When I was pregnant with Elle, my “nesting” urge manifested itself in the form of cooking and freezing meals. I cooked and cooked and cooked and in the end had more than a month’s worth of freezer meals for after she was born! It was aaaamazing not having to worry about cooking…so much so that I decided I need to make this a monthly gig.
But you know what wasn’t so amazing? The cooking day itself. Chopping, measuring, cooking, bagging and then washing the pots and pans so I could do it all over again for the next recipe. It literally took almost 10 hours and I. was. wiped. While in the end it was worth it, I was dreading having to do it again
But then, thanks to Pinterest, I stumbled across SLOW COOKER freezer cooking! As if slower cookers weren’t convenient enough, it gets even easier if you can prep and freeze the meals in advance! I found plenty of recipes that just called for raw meat (rather than, for example, browning meat in advance). This was exactly what I was looking for — no pre-cooking, no pot washing, just prepping and bagging. Then, all I have to do every morning is dump out the bag and turn on my Crock Pot. How easy is that?!

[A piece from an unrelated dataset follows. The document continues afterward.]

Simulation summary

HSE03 predicts that CuPdCo$_8$Ni (Cm, No. 8) (remark: doubtful: it includes the strain energy of another functional's geometry) has an E$_{mix}$ (ref. Pd$_2$Co$_8$Ni and Cu$_2$Co$_8$Ni, both C2/m) of -7.147 meV/atom.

So I made a plan and got organized. I’ll post reviews of each recipes as I cook them, but for now here’s how I made freezer cooking a seamless and EASY experience.
1.) Inventory. Gather all of your recipes and make sure you have all of the ingredients. This sounds like a no-brainer, but having everything you need is an essential step to a smooth prep day.
2) Prep anything you can in advance. For me, this included washing, chopping, peeling, etc. You can even measure out your marinades and spice mixes. The goal is to just be able to dump stuff in the bag and move on!
3) Clear off a big area, like a kitchen table for bagging. I literally can’t think straight if my counter tops are cluttered, so moving my bagging area away from my prep area made a huge difference in my cooking process!
4) Layout and prep all of your bags at once. Label the bags (I prefer a numbering method…number your recipes and then label your bag correspondingly), so you know how to complete the recipe during prep and cooking time. Roll down the edges and flatten the bottoms for easy mess-free pouring.
5) Take care of all of the meat at once. I HATE HATE HATE working with raw meat. So much so that I’ve even considered becoming a vegetarian just to avoid the stuff. Separating the meat into the bags ahead of time got the most unpleasant part of the cooking experience out of the way, and prevented me from having to wash my hands a bajillion times.
6) Finish it off. Go through the rest of the recipes and dump in the remaining ingredients. Hopefully, if you did your prep work in advance, this part should go really quickly.
7) Seal and put away…and enjoy knowing that you don’t have to worry about any major cooking for a good while!
For real though, think about it…a few hours of prep-work and all of those meals! We’ll probably get at least two meals out of each bag…and all I will have to do is grab my (defrosted) bag, dump it in the slow cooker, and relish the smells all day long. Now who wouldn’t want to cook like that?